Either direct USB or a card reader will work just fine. The direct USB connection to the camera is (generally) much slower, but is safer for your memory since handling is the major cause of failure. If you are carefull, that isn't a big issue. If you are not carefull, you are likely to have problems whichever way you do it. I use the camera's USB connection and haven't had a problem in four years.
If you have another use for an AC adapter (studio), I'd suggest starting with using the camera's USB connection. If the slow transfer really bugs you after doing that for a while, then get a card reader.
Pay very close attention to Mikefellh's last two points. Doing otherwise is one of common sources of problems.
1) I prefer using the reader over the camera because the reader is usually faster than the camera connection. Also there's less risk of frying the camera with the USB connection.

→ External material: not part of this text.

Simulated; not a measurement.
{"formula": "C12H14N4O4", "space_group": "P-1", "property": "spin–orbit splittings at the band edges", "method": {"name": "r²SCAN with spin–orbit coupling", "program": "dft", "known_error": "In our tests on 11 semiconductors with no atom heavier than tellurium, r²SCAN's split-off energies were typically 5% under the measured ones (in Carrier and Wei, arXiv:cond-mat/0403409), while its gaps are usually too narrow, and its spin splittings have had only one test against measurement (Sakano et al., arXiv:1205.3005)."}, "notes": ["The bands, and so the gap, were made self-consistent with spin–orbit coupling, with no atom moved.", "The crystal has an inversion, which with time reversal keeps every level twofold, so no band's spins are split.", "Coordinates of k are in the reciprocal axes of the conventional cell."], "caution": "The crystal's structure or ground state is in some doubt; see the notes after the results.", "values": {"r²SCAN_gap_without_the_coupling_eV": 1.8, "r²SCAN_gap_with_the_coupling_eV": 1.8, "valence_top_at": "near k = (0.5, 0.5, 0.42)", "conduction_bottom_at": "near k = (0, 0.04, −0.46)", "valence_spin_splitting_meV": 0, "valence_spin_splitting_coefficient_α_eV_Å": 0, "conduction_spin_splitting_meV": 0, "conduction_spin_splitting_coefficient_α_eV_Å": 0}, "structure": {"cell": {"a": 6.798, "b": 7.722, "c": 11.6, "alpha": 89.13, "beta": 78.14, "gamma": 80.24}, "sites": [["C", "2i", 0.0081, 0.2207, 0.1231], ["C", "2i", 0.1112, 0.228, -0.006], ["C", "2i", 0.1618, 0.1404, 0.1978], ["C", "2i", 0.2325, 0.6437, 0.4966], ["C", "2i", 0.2737, 0.3442, 0.9832], ["C", "2i", 0.3001, 0.6857, 0.3785], ["C", "2i", 0.348, 0.2259, 0.1766], ["C", "2i", 0.3378, 0.6774, 0.5797], ["C", "2i", 0.4219, 0.2012, 0.5711], ["C", "2i", 0.4366, 0.2673, 0.052], ["C", "2i", 0.4691, 0.7651, 0.3453], ["C", "2i", 0.4826, 0.2467, 0.4506], ["H", "2i", -0.0001, 0.2768, 0.9403], ["H", "2i", 0.0587, 0.6452, 0.8444], ["H", "2i", 0.1157, 0.8553, 0.8643], ["H", "2i", 0.0852, 0.1432, 0.2904], ["H", "2i", 0.0977, 0.5841, 0.5219], ["H", "2i", 0.1817, 0.095, 0.9601], ["H", "2i", 0.2109, 0.0005, 0.1726], ["H", "2i", 0.2019, 0.4752, 0.0194], ["H", "2i", 0.2533, 0.161, 0.394], ["H", "2i", 0.2878, 0.6457, 0.6709], ["H", "2i", 0.3465, 0.3614, 0.8917], ["H", "2i", 0.4508, 0.6477, 0.9476], ["H", "2i", 0.4797, 0.1996, 0.7449], ["H", "2i", 0.5202, 0.1433, 0.008], ["O", "2i", 0.0502, 0.5634, 0.3201], ["O", "2i", 0.1406, 0.0911, 0.5419], ["O", "2i", 0.2056, 0.0813, 0.717], ["O", "2i", 0.256, 0.6839, 0.1874], ["N", "2i", 0.1952, 0.6427, 0.2897], ["N", "2i", 0.2462, 0.1202, 0.613], ["N", "2i", 0.3788, 0.2188, 0.3678], ["N", "2i", 0.4473, 0.263, 0.2539]], "relaxed_in": "r²SCAN+rVV10", "starting_structure": "a measured one from the Crystallography Open Database"}, "ground_state": {"method": "r²SCAN+rVV10", "program": "dft", "energy_above_hull_meV_per_atom": 398, "magnetic_order": "none"}, "notes_on_the_results": {"notes": ["Without the coupling, neither edge is a threefold level that lies clear of the other bands, so no split-off energy is given.", "The remaining notes are on the crystal's structure and ground state.", "Its volume ends 9% smaller than in the measured structure from which it began. The calculation leaves out thermal and zero-point expansion.", "In our tests on crystals of molecules, so narrow a gap in r²SCAN+rVV10 was typically 25 to 40% narrower than HSE06's, which may itself be too narrow."]}, "run_times": {"this_property": ["r²SCAN single point, 2 runs (68 atoms): 11 s (18 k-points) and 37 s (80 k-points) on 16 vCPUs (Intel Xeon).", "r²SCAN single point with band energies, 2 runs (68 atoms, 18 k-points): 36 s (bands at 66 k-points) and 38 s (bands at 95 k-points) on 16 vCPUs (Intel Xeon).", "r²SCAN+SOC single point with band energies (68 atoms, 18 k-points, with a search for the band edges over many further k-points): 62 s on 16 vCPUs (Intel Xeon).", "Together these used 49 vCPU-minutes."]}}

2) When it comes to transferring files, I COPY, not MOVE the files...this way there's no writing to the card unlike a MOVE command which deletes files as you go...in the case of your computer locking up, or a brownout, you would still have all your pictures on your card and there's less chance of corrupting a card. I only erase the pictures (using the camera's erase/format function) AFTER I make sure they were transferred properly.
3) Format ONLY in the camera. Computers, especially XP, can corrupt cards.
I should add that I haven't lost a picture in two years in following this proceedure.